Why is the cramdown based on a finding of fact by the court? Why isn't the procedure simply that the lender sells the house, and the shortfall is an unsecured debt provable in the bankruptcy like any other?

Or am I misunderstandng the point? Is the point that interest payments will be reduced after bankruptcy is discharged, and the amount to be paid to redeem the mortgage will be reduced, because part of it will have been discharged as an unsecured debt? If that is the case, will the basis for the valuation be a forced sale, or a sale by a willing seller to a willing buyer?

Marcin,

I think you're confusing state law foreclosure procedures and federal bankruptcy law procedures.

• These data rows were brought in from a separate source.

Relaxed structures from a DFT study of the reaction SiH2* → SiH* + H* (decomposition of an adsorbed fragment; the group's H moves to a surface Si atom that is two bonds from its site) bridging the two atoms of one dimer (Si and Si) on otherwise clean Si(001)-2×1, with one C atom in the nearest like top site that isn't bonded to the site

They can include metastable forms and reference structures, such as a clean host or a free molecule. Learned potentials proposed many of the starting structures, and made any amorphous part.

A slab (CH34Si112), relaxed in r2SCAN+rVV10 with the first 64 atoms held:
147
Lattice="15.3748 0 0 0 15.3748 0 0 0 25" pbc="T T F"
H 1.922 0.789 6
H 5.766 0.789 6
H 9.609 0.789 6
H 13.453 0.789 6
H 1.922 3.055 6
H 5.766 3.055 6
H 9.609 3.055 6
H 13.453 3.055 6
H 1.922 4.633 6
H 5.766 4.633 6
H 9.609 4.633 6
H 13.453 4.633 6
H 1.922 6.899 6
H 5.766 6.899 6
H 9.609 6.899 6
H 13.453 6.899 6
H 1.922 8.476 6
H 5.766 8.476 6
H 9.609 8.476 6
H 13.453 8.476 6
H 1.922 10.742 6
H 5.766 10.742 6
H 9.609 10.742 6
H 13.453 10.742 6
H 1.922 12.32 6
H 5.766 12.32 6
H 9.609 12.32 6
H 13.453 12.32 6
H 1.922 14.586 6
H 5.766 14.586 6
H 9.609 14.586 6
H 13.453 14.586 6
Si 1.922 1.922 6.968
Si 5.766 1.922 6.968
Si 9.609 1.922 6.968
Si 13.453 1.922 6.968
Si 1.922 5.766 6.968
Si 5.766 5.766 6.968
Si 9.609 5.766 6.968
Si 13.453 5.766 6.968
Si 1.922 9.609 6.968
Si 5.766 9.609 6.968
Si 9.609 9.609 6.968
Si 13.453 9.609 6.968
Si 1.922 13.453 6.968
Si 5.766 13.453 6.968
Si 9.609 13.453 6.968
Si 13.453 13.453 6.968
Si 0 1.922 8.327
Si 3.844 1.922 8.327
Si 7.687 1.922 8.327
Si 11.531 1.922 8.327
Si 0 5.766 8.327
Si 3.844 5.766 8.327
Si 7.687 5.766 8.327
Si 11.531 5.766 8.327
Si 0 9.609 8.327
Si 3.844 9.609 8.327
Si 7.687 9.609 8.327
Si 11.531 9.609 8.327
Si 0 13.453 8.327
Si 3.844 13.453 8.327
Si 7.687 13.453 8.327
Si 11.531 13.453 8.327
Si 3.914 0.007 9.691
Si 15.354 0.003 9.694
Si 3.852 3.843 9.677
Si 7.63 3.843 9.677
Si 11.553 3.838 9.672
Si 15.31 3.841 9.681
Si 3.918 7.683 9.694
Si 7.658 7.691 9.678
Si 11.591 7.69 9.681
Si 15.355 7.685 9.694
Si 3.868 11.532 9.689
Si 7.632 11.532 9.688
Si 11.543 11.533 9.69
Si 15.314 11.533 9.68
Si 7.659 15.371 9.675
Si 11.604 15.372 9.676
Si 1.954 0.003 10.944
Si 1.887 3.844 10.941
Si 9.593 3.832 10.923
Si 1.956 7.685 10.944
Si 9.625 7.726 10.918
Si 1.894 11.532 10.938
Si 9.635 15.323 10.899
Si 9.581 11.527 10.964
Si 5.73 3.849 11.119
Si 13.422 3.832 11.137
Si 13.426 11.542 11.136
Si 5.806 0.022 11.162
Si 13.473 0.009 11.161
Si 5.807 7.675 11.171
Si 13.468 7.68 11.155
Si 5.748 11.533 11.15
Si 9.619 1.861 12.192
Si 9.602 5.793 12.187
Si 1.92 1.925 12.272
Si 1.927 5.763 12.272
Si 1.924 9.611 12.267
Si 9.571 9.61 12.283
Si 1.922 13.453 12.267
Si 9.606 13.452 12.276
Si 13.466 9.621 12.541
Si 13.424 1.936 12.582
Si 5.788 1.969 12.567
Si 5.801 5.722 12.572
Si 13.454 5.739 12.556
Si 5.779 9.612 12.566
Si 5.77 13.467 12.554
Si 13.444 13.456 12.564
Si 11.378 5.78 13.745
Si 3.743 1.832 13.804
Si 11.353 1.788 13.806
Si 0.099 2.033 13.811
Si 7.858 2.201 13.778
Si 7.892 5.518 13.752
Si 0.109 5.649 13.81
Si 3.752 5.865 13.804
Si 3.741 9.506 13.8
Si 11.423 9.611 13.766
Si 0.112 9.722 13.805
Si 7.805 9.652 13.828
Si 0.107 13.347 13.805
Si 7.798 13.436 13.809
Si 3.739 13.565 13.802
Si 11.412 13.591 13.819
C 8.542 3.85 14.334
Si 10.336 3.805 14.43
Si 0.992 0.004 14.534
Si 2.846 3.85 14.546
Si 0.989 7.685 14.533
Si 2.857 11.534 14.54
Si 10.486 11.59 14.547
Si 8.682 0.127 14.587
Si 8.34 7.583 14.902
Si 10.759 7.693 14.926
Si 8.278 11.554 15.228
Si 3.217 0.008 15.253
Si 10.907 0.01 15.306
Si 0.624 3.842 15.277
Si 3.214 7.687 15.25
Si 0.631 11.535 15.268
Si 9.538 7.624 16.896
H 9.626 6.371 17.685
H 9.508 8.831 17.758

A slab (CH34Si112), relaxed in r2SCAN+rVV10 with the first 64 atoms held:
147
Lattice="15.3748 0 0 0 15.3748 0 0 0 25" pbc="T T F"
H 1.922 0.789 6
H 5.766 0.789 6
H 9.609 0.789 6
H 13.453 0.789 6
H 1.922 3.055 6
H 5.766 3.055 6
H 9.609 3.055 6
H 13.453 3.055 6
H 1.922 4.633 6
H 5.766 4.633 6
H 9.609 4.633 6
H 13.453 4.633 6
H 1.922 6.899 6
H 5.766 6.899 6
H 9.609 6.899 6
H 13.453 6.899 6
H 1.922 8.476 6
H 5.766 8.476 6
H 9.609 8.476 6
H 13.453 8.476 6
H 1.922 10.742 6
H 5.766 10.742 6
H 9.609 10.742 6
H 13.453 10.742 6
H 1.922 12.32 6
H 5.766 12.32 6
H 9.609 12.32 6
H 13.453 12.32 6
H 1.922 14.586 6
H 5.766 14.586 6
H 9.609 14.586 6
H 13.453 14.586 6
Si 1.922 1.922 6.968
Si 5.766 1.922 6.968
Si 9.609 1.922 6.968
Si 13.453 1.922 6.968
Si 1.922 5.766 6.968
Si 5.766 5.766 6.968
Si 9.609 5.766 6.968
Si 13.453 5.766 6.968
Si 1.922 9.609 6.968
Si 5.766 9.609 6.968
Si 9.609 9.609 6.968
Si 13.453 9.609 6.968
Si 1.922 13.453 6.968
Si 5.766 13.453 6.968
Si 9.609 13.453 6.968
Si 13.453 13.453 6.968
Si 0 1.922 8.327
Si 3.844 1.922 8.327
Si 7.687 1.922 8.327
Si 11.531 1.922 8.327
Si 0 5.766 8.327
Si 3.844 5.766 8.327
Si 7.687 5.766 8.327
Si 11.531 5.766 8.327
Si 0 9.609 8.327
Si 3.844 9.609 8.327
Si 7.687 9.609 8.327
Si 11.531 9.609 8.327
Si 0 13.453 8.327
Si 3.844 13.453 8.327
Si 7.687 13.453 8.327
Si 11.531 13.453 8.327
Si 3.91 0.008 9.688
Si 15.349 0.003 9.695
Si 3.852 3.842 9.676
Si 7.632 3.847 9.68
Si 11.55 3.843 9.676
Si 15.314 3.84 9.677
Si 3.912 7.681 9.688
Si 7.659 7.69 9.678
Si 11.587 7.692 9.684
Si 15.354 7.685 9.691
Si 3.869 11.531 9.689
Si 7.64 11.53 9.689
Si 11.55 11.531 9.688
Si 15.317 11.533 9.679
Si 7.659 15.372 9.677
Si 11.593 15.37 9.683
Si 1.951 0.003 10.942
Si 1.888 3.841 10.941
Si 9.592 3.852 10.935
Si 1.954 7.684 10.941
Si 9.622 7.738 10.928
Si 1.896 11.532 10.939
Si 9.626 15.321 10.92
Si 9.592 11.527 10.963
Si 5.73 3.843 11.117
Si 13.427 3.829 11.128
Si 13.47 7.681 11.149
Si 5.753 11.53 11.146
Si 13.433 11.54 11.137
Si 5.801 0.026 11.154
Si 13.468 0.006 11.164
Si 5.8 7.665 11.156
Si 9.622 1.876 12.197
Si 9.605 5.821 12.217
Si 1.922 1.923 12.273
Si 1.928 5.762 12.269
Si 1.925 9.609 12.265
Si 9.6 9.617 12.292
Si 9.63 13.437 12.285
Si 1.922 13.454 12.266
Si 13.464 5.735 12.539
Si 5.769 9.597 12.547
Si 13.464 9.616 12.538
Si 5.76 13.47 12.539
Si 13.428 1.938 12.578
Si 5.791 1.967 12.57
Si 5.792 5.718 12.563
Si 13.443 13.454 12.566
Si 3.745 1.827 13.806
Si 11.357 1.816 13.805
Si 0.1 2.032 13.811
Si 7.864 2.209 13.779
Si 7.864 5.522 13.769
Si 0.111 5.648 13.805
Si 11.413 5.794 13.755
Si 3.749 5.861 13.8
Si 3.742 9.498 13.797
Si 7.794 9.561 13.799
Si 11.433 9.628 13.774
Si 0.111 9.719 13.8
Si 0.108 13.346 13.801
Si 7.79 13.477 13.777
Si 11.409 13.525 13.82
Si 3.738 13.566 13.8
C 8.541 3.862 14.331
Si 10.338 3.833 14.441
Si 0.991 0.003 14.537
Si 2.846 3.845 14.544
Si 0.989 7.684 14.531
Si 2.863 11.531 14.532
Si 8.716 0.141 14.576
Si 10.8 11.554 14.936
Si 8.334 7.552 14.956
Si 10.854 7.702 14.966
Si 8.413 11.526 15.006
Si 3.218 0.006 15.258
Si 10.927 -0.001 15.252
Si 0.624 3.842 15.275
Si 3.216 7.681 15.25
Si 0.64 11.532 15.257
H 7.874 11.554 16.395
Si 9.591 7.598 16.914
H 9.693 6.091 17.047

A slab (CH34Si112), relaxed in r2SCAN+rVV10 with the first 64 atoms held:
147
Lattice="15.3748 0 0 0 15.3748 0 0 0 25" pbc="T T F"
H 1.922 0.789 6
H 5.766 0.789 6
H 9.609 0.789 6
H 13.453 0.789 6
H 1.922 3.055 6
H 5.766 3.055 6
H 9.609 3.055 6
H 13.453 3.055 6
H 1.922 4.633 6
H 5.766 4.633 6
H 9.609 4.633 6
H 13.453 4.633 6
H 1.922 6.899 6
H 5.766 6.899 6
H 9.609 6.899 6
H 13.453 6.899 6
H 1.922 8.476 6
H 5.766 8.476 6
H 9.609 8.476 6
H 13.453 8.476 6
H 1.922 10.742 6
H 5.766 10.742 6
H 9.609 10.742 6
H 13.453 10.742 6
H 1.922 12.32 6
H 5.766 12.32 6
H 9.609 12.32 6
H 13.453 12.32 6
H 1.922 14.586 6
H 5.766 14.586 6
H 9.609 14.586 6
H 13.453 14.586 6
Si 1.922 1.922 6.968
Si 5.766 1.922 6.968
Si 9.609 1.922 6.968
Si 13.453 1.922 6.968
Si 1.922 5.766 6.968
Si 5.766 5.766 6.968
Si 9.609 5.766 6.968
Si 13.453 5.766 6.968
Si 1.922 9.609 6.968
Si 5.766 9.609 6.968
Si 9.609 9.609 6.968
Si 13.453 9.609 6.968
Si 1.922 13.453 6.968
Si 5.766 13.453 6.968
Si 9.609 13.453 6.968
Si 13.453 13.453 6.968
Si 0 1.922 8.327
Si 3.844 1.922 8.327
Si 7.687 1.922 8.327
Si 11.531 1.922 8.327
Si 0 5.766 8.327
Si 3.844 5.766 8.327
Si 7.687 5.766 8.327
Si 11.531 5.766 8.327
Si 0 9.609 8.327
Si 3.844 9.609 8.327
Si 7.687 9.609 8.327
Si 11.531 9.609 8.327
Si 0 13.453 8.327
Si 3.844 13.453 8.327
Si 7.687 13.453 8.327
Si 11.531 13.453 8.327
Si 11.603 3.838 9.632
Si 3.905 0.006 9.688
Si 7.668 0.009 9.696
Si 11.57 0.004 9.705
Si 15.329 0.011 9.713
Si 3.858 3.838 9.67
Si 7.628 3.829 9.659
Si 15.343 3.833 9.66
Si 3.896 7.687 9.684
Si 7.631 7.7 9.661
Si 11.568 7.697 9.688
Si 15.342 7.693 9.69
Si 3.888 11.526 9.706
Si 7.657 11.524 9.709
Si 11.546 11.525 9.701
Si 15.321 11.531 9.681
Si 9.635 3.798 10.821
Si 1.944 0.003 10.944
Si 1.901 3.841 10.94
Si 1.941 7.689 10.942
Si 9.578 7.741 10.907
Si 1.903 11.532 10.941
Si 9.62 0.012 10.99
Si 9.602 11.504 11.014
Si 5.73 3.824 11.106
Si 13.468 3.821 11.088
Si 5.781 7.677 11.143
Si 13.457 7.703 11.15
Si 13.436 11.54 11.142
Si 5.792 0.016 11.155
Si 13.431 0.034 11.202
Si 5.782 11.514 11.187
Si 9.564 5.74 12.024
Si 1.926 1.924 12.275
Si 9.658 1.979 12.268
Si 1.916 5.764 12.264
Si 1.924 9.61 12.269
Si 1.92 13.454 12.269
Si 9.603 13.457 12.308
Si 9.611 9.568 12.373
Si 5.753 5.723 12.509
Si 13.481 5.72 12.464
Si 5.802 1.953 12.568
Si 13.413 1.997 12.618
Si 5.79 9.565 12.604
Si 13.447 9.63 12.574
Si 5.773 13.468 12.565
Si 13.442 13.455 12.572
Si 11.357 5.731 13.466
Si 7.854 5.499 13.58
Si 3.755 1.82 13.804
Si 0.105 2.051 13.815
Si 7.89 2.154 13.756
Si 0.091 5.65 13.793
Si 3.739 5.86 13.79
Si 3.735 9.486 13.812
Si 0.109 9.727 13.805
Si 0.107 13.349 13.806
Si 11.413 13.392 13.833
Si 3.737 13.562 13.802
Si 7.788 13.606 13.836
Si 7.805 9.439 13.947
Si 11.43 9.686 13.873
Si 11.366 2.145 13.953
Si 0.98 0.012 14.536
Si 2.851 3.839 14.536
C 8.325 3.881 14.529
Si 0.972 7.684 14.524
Si 2.866 11.527 14.539
Si 10.535 0.065 14.584
Si 8.672 11.538 14.616
Si 10.928 7.564 14.787
Si 10.243 4.173 14.884
Si 8.538 7.315 14.925
Si 8.323 0.189 15.111
Si 10.888 11.552 15.235
Si 3.206 0.005 15.252
Si 0.631 3.856 15.275
Si 3.195 7.667 15.255
Si 0.643 11.536 15.264
H 7.861 3.956 15.525
Si 10.031 6.166 16.423
H 10.016 6.188 17.919

A slab (CH34Si112), relaxed in r2SCAN+rVV10 with the first 64 atoms held:
147
Lattice="15.3748 0 0 0 15.3748 0 0 0 25" pbc="T T F"
H 1.922 0.789 6
H 5.766 0.789 6
H 9.609 0.789 6
H 13.453 0.789 6
H 1.922 3.055 6
H 5.766 3.055 6
H 9.609 3.055 6
H 13.453 3.055 6
H 1.922 4.633 6
H 5.766 4.633 6
H 9.609 4.633 6
H 13.453 4.633 6
H 1.922 6.899 6
H 5.766 6.899 6
H 9.609 6.899 6
H 13.453 6.899 6
H 1.922 8.476 6
H 5.766 8.476 6
H 9.609 8.476 6
H 13.453 8.476 6
H 1.922 10.742 6
H 5.766 10.742 6
H 9.609 10.742 6
H 13.453 10.742 6
H 1.922 12.32 6
H 5.766 12.32 6
H 9.609 12.32 6
H 13.453 12.32 6
H 1.922 14.586 6
H 5.766 14.586 6
H 9.609 14.586 6
H 13.453 14.586 6
Si 1.922 1.922 6.968
Si 5.766 1.922 6.968
Si 9.609 1.922 6.968
Si 13.453 1.922 6.968
Si 1.922 5.766 6.968
Si 5.766 5.766 6.968
Si 9.609 5.766 6.968
Si 13.453 5.766 6.968
Si 1.922 9.609 6.968
Si 5.766 9.609 6.968
Si 9.609 9.609 6.968
Si 13.453 9.609 6.968
Si 1.922 13.453 6.968
Si 5.766 13.453 6.968
Si 9.609 13.453 6.968
Si 13.453 13.453 6.968
Si 0 1.922 8.327
Si 3.844 1.922 8.327
Si 7.687 1.922 8.327
Si 11.531 1.922 8.327
Si 0 5.766 8.327
Si 3.844 5.766 8.327
Si 7.687 5.766 8.327
Si 11.531 5.766 8.327
Si 0 9.609 8.327
Si 3.844 9.609 8.327
Si 7.687 9.609 8.327
Si 11.531 9.609 8.327
Si 0 13.453 8.327
Si 3.844 13.453 8.327
Si 7.687 13.453 8.327
Si 11.531 13.453 8.327
Si 11.583 3.832 9.644
Si 3.911 0.005 9.69
Si 7.682 0.008 9.7
Si 11.59 0.005 9.697
Si 15.337 0.012 9.71
Si 3.842 3.84 9.668
Si 7.609 3.832 9.653
Si 15.327 3.831 9.665
Si 3.907 7.69 9.688
Si 7.641 7.702 9.667
Si 11.581 7.693 9.679
Si 15.356 7.69 9.685
Si 3.885 11.526 9.702
Si 7.647 11.525 9.709
Si 11.533 11.526 9.704
Si 15.317 11.534 9.682
Si 9.6 3.794 10.828
Si 1.949 0.004 10.944
Si 1.888 3.841 10.942
Si 1.95 7.688 10.943
Si 9.601 7.735 10.9
Si 1.902 11.533 10.938
Si 9.647 0.004 10.981
Si 9.585 11.501 11.02
Si 5.714 3.839 11.098
Si 13.451 3.805 11.102
Si 13.472 7.69 11.133
Si 13.426 11.55 11.139
Si 5.805 0.013 11.159
Si 13.447 0.041 11.199
Si 5.792 7.69 11.157
Si 5.771 11.511 11.187
Si 9.565 5.74 12.025
Si 1.914 1.924 12.277
Si 9.671 1.963 12.266
Si 1.914 5.764 12.268
Si 1.934 9.613 12.267
Si 1.924 13.453 12.266
Si 9.614 13.457 12.31
Si 9.593 9.557 12.366
Si 5.753 5.732 12.513
Si 13.481 5.716 12.461
Si 13.48 9.623 12.538
Si 5.777 1.964 12.55
Si 13.384 1.984 12.647
Si 5.809 9.579 12.629
Si 5.776 13.462 12.568
Si 13.447 13.468 12.571
Si 11.36 5.708 13.464
Si 7.856 5.537 13.584
Si 7.85 2.23 13.729
Si 3.742 1.828 13.804
Si 0.092 2.047 13.82
Si 0.086 5.648 13.795
Si 3.737 5.866 13.795
Si 3.74 9.495 13.817
Si 11.479 9.592 13.83
Si 0.119 9.73 13.797
Si 0.111 13.354 13.803
Si 7.802 13.445 13.833
Si 3.738 13.558 13.805
Si 11.426 13.599 13.841
Si 11.312 2.042 13.98
Si 7.845 9.545 13.957
Si 0.981 0.016 14.541
Si 2.843 3.848 14.54
C 8.335 3.913 14.523
Si 0.965 7.682 14.521
Si 2.854 11.528 14.545
Si 8.668 0.166 14.59
Si 10.542 11.581 14.607
Si 10.901 7.53 14.789
Si 10.262 4.143 14.89
Si 8.514 7.359 14.928
Si 3.209 0.006 15.248
Si 10.871 0.079 15.234
Si 8.333 11.542 15.2
Si 0.623 3.855 15.277
Si 3.185 7.674 15.254
Si 0.626 11.54 15.267
H 7.867 3.975 15.516
Si 9.987 6.148 16.418
H 9.979 6.171 17.913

If the lender foreclosed before the debtor filed for bankruptcy and the foreclosure sale produced a deficiency, then that deficiency would be an unsecured debt provable in a subsequent bankruptcy. (But depending on the foreclosure process, the lender may not be allowed to recover a deficiency--varies by state.)

But if the borrower files for bankruptcy before the foreclosure process is complete, the continuation of the foreclosure process is automatically enjoined. When a person filed for bankruptcy, there is an automatic injunction against any collection efforts outside of bankruptcy--the only way for creditors to collect is through the orderly mechanism of the bankruptcy process. That injunction is the very reason many people file for bankruptcy--it stops the foreclosure process.

The reason we don't use a market device like a sale for valuation in chapter 13 bankruptcy is that we want the debtor to be able to retain the house. That can't happen if the house is sold. Chapter 13 bankruptcy is designed to be a repayment plan that allows the debtor to keep his or her property, but requires the debtor to pay all disposable income for the next 3 or 5 years to creditors (basically living on a court-supervised budget--no fun at all).

The homeowner's right to redeem after a default (or, in some circumstances, after a foreclosure sale is completed), is a state law right. Bankruptcy provides an analogous right by permitting debtors to deaccelerate and cure delinquent mortgages.

Cramdown only addresses the size of the lender's secured claim. Other types of modification would impact interest rates/amortization, but the proposed legislation has floors for that.

use mediation services between the consumer and the banks. These services are already paid for by the taxpayer and are located in counties throughout the nation. Ask your local mediation services to help the parties mediate issues regarding credit cards and mortgages. Both the consumer and the bank will benefit when the sit face to face regarding financial debt. I am the chairperson of the Insttute For Medation and Conflict Resolution

How will the cramdown work? Will the debtor have to pay the secured portion of the mortgage(s) in full through the Chapter 13 plan (only feasible if the secured portion is rather small since the plan is only five years max)? Or would the debtor have to refinance to pay the secured portion? Then the "stripped off" portion will be discharged--similar to the way cars work now (well, in fact since BAPCPA you can't strip down purchase money vehicle loans less than 910 days old)?
Could you file a strip down motion in a Chapter 7, so the debtor reaffirms for only the secured portion of the debt? Could the debtor "redeem" a house in Chapter 7?